§ **What needs to be done**
If a line in the data holds "rhombohedral", copy that line out in full.

§ **Source data**
★ ★ ★ ★ ★ ★ ★
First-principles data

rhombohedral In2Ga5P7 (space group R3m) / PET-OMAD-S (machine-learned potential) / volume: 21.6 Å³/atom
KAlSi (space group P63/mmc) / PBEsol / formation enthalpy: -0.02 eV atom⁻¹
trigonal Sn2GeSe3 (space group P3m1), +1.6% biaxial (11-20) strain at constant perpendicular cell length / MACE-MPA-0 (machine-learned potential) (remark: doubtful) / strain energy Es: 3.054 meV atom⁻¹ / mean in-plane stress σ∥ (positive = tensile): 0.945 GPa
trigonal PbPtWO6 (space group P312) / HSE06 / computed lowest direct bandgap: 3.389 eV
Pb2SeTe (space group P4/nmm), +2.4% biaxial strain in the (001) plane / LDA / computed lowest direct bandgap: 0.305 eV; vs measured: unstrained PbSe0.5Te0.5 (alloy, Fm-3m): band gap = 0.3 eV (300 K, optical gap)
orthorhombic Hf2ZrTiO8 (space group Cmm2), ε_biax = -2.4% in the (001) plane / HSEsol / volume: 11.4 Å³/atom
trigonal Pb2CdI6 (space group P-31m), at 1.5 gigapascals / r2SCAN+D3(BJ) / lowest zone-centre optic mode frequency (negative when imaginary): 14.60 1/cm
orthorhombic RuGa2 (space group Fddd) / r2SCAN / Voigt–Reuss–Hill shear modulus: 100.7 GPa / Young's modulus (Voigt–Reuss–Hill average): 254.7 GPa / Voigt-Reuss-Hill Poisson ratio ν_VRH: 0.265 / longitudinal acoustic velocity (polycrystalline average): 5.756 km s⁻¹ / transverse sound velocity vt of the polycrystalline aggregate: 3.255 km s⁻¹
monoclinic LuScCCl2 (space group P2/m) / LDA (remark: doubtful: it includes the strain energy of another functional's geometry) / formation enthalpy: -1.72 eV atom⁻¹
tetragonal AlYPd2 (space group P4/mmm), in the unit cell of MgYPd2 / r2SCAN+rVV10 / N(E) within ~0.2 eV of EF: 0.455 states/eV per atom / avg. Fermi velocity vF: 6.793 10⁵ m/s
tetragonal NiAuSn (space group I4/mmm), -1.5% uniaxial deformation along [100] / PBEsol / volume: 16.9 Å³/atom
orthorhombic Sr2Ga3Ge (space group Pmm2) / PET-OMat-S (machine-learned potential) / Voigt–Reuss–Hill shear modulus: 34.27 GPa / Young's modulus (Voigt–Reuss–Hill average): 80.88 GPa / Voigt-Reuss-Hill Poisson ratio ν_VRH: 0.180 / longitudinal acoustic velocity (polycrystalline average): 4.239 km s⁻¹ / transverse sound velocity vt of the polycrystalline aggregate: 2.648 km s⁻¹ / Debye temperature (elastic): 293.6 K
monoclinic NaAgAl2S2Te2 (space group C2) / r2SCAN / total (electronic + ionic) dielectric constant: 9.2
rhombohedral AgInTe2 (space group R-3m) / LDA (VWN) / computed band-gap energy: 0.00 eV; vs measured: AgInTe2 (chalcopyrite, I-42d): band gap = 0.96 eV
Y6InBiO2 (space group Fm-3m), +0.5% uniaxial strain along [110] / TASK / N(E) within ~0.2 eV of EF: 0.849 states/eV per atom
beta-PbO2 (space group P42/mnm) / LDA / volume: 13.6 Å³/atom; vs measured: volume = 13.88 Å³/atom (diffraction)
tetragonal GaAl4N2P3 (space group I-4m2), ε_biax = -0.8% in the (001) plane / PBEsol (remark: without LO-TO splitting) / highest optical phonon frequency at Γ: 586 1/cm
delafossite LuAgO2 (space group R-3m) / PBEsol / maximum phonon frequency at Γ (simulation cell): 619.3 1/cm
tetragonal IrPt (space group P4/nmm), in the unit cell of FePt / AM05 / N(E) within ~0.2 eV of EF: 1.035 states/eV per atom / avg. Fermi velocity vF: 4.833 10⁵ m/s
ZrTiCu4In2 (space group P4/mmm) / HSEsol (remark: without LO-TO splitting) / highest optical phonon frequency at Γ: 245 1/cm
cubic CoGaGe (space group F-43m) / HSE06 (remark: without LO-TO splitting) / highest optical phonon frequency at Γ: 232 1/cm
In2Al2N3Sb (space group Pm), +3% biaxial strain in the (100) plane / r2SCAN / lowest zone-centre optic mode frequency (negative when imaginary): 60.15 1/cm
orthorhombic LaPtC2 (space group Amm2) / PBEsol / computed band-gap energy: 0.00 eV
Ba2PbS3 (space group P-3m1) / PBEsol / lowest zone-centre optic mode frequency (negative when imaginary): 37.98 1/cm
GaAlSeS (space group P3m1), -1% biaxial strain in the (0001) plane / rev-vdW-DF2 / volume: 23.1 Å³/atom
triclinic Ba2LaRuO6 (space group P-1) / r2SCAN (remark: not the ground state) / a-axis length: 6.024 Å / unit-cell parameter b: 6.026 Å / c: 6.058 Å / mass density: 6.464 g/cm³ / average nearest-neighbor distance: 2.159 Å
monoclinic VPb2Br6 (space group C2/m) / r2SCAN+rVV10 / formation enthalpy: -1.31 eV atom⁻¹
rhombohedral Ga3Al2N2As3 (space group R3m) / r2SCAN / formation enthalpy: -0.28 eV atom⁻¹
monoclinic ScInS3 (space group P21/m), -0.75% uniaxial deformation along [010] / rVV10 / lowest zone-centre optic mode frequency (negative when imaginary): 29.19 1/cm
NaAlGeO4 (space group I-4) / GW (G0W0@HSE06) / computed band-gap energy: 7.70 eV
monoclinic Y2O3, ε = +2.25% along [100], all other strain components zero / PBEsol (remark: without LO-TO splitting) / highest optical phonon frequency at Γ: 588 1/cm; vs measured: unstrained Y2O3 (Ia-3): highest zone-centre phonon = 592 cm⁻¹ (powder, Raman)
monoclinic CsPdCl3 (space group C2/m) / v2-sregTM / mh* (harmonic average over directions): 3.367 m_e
★ ★ ★ ★ ★ ★ ★
§ **Task solution**
rhombohedral In2Ga5P7 (space group R3m) / PET-OMAD-S (machine-learned potential) / volume: 21.6 Å³/atom
rhombohedral AgInTe2 (space group R-3m) / LDA (VWN) / computed band-gap energy: 0.00 eV; vs measured: AgInTe2 (chalcopyrite, I-42d): band gap = 0.96 eV
rhombohedral Ga3Al2N2As3 (space group R3m) / r2SCAN / formation enthalpy: -0.28 eV atom⁻¹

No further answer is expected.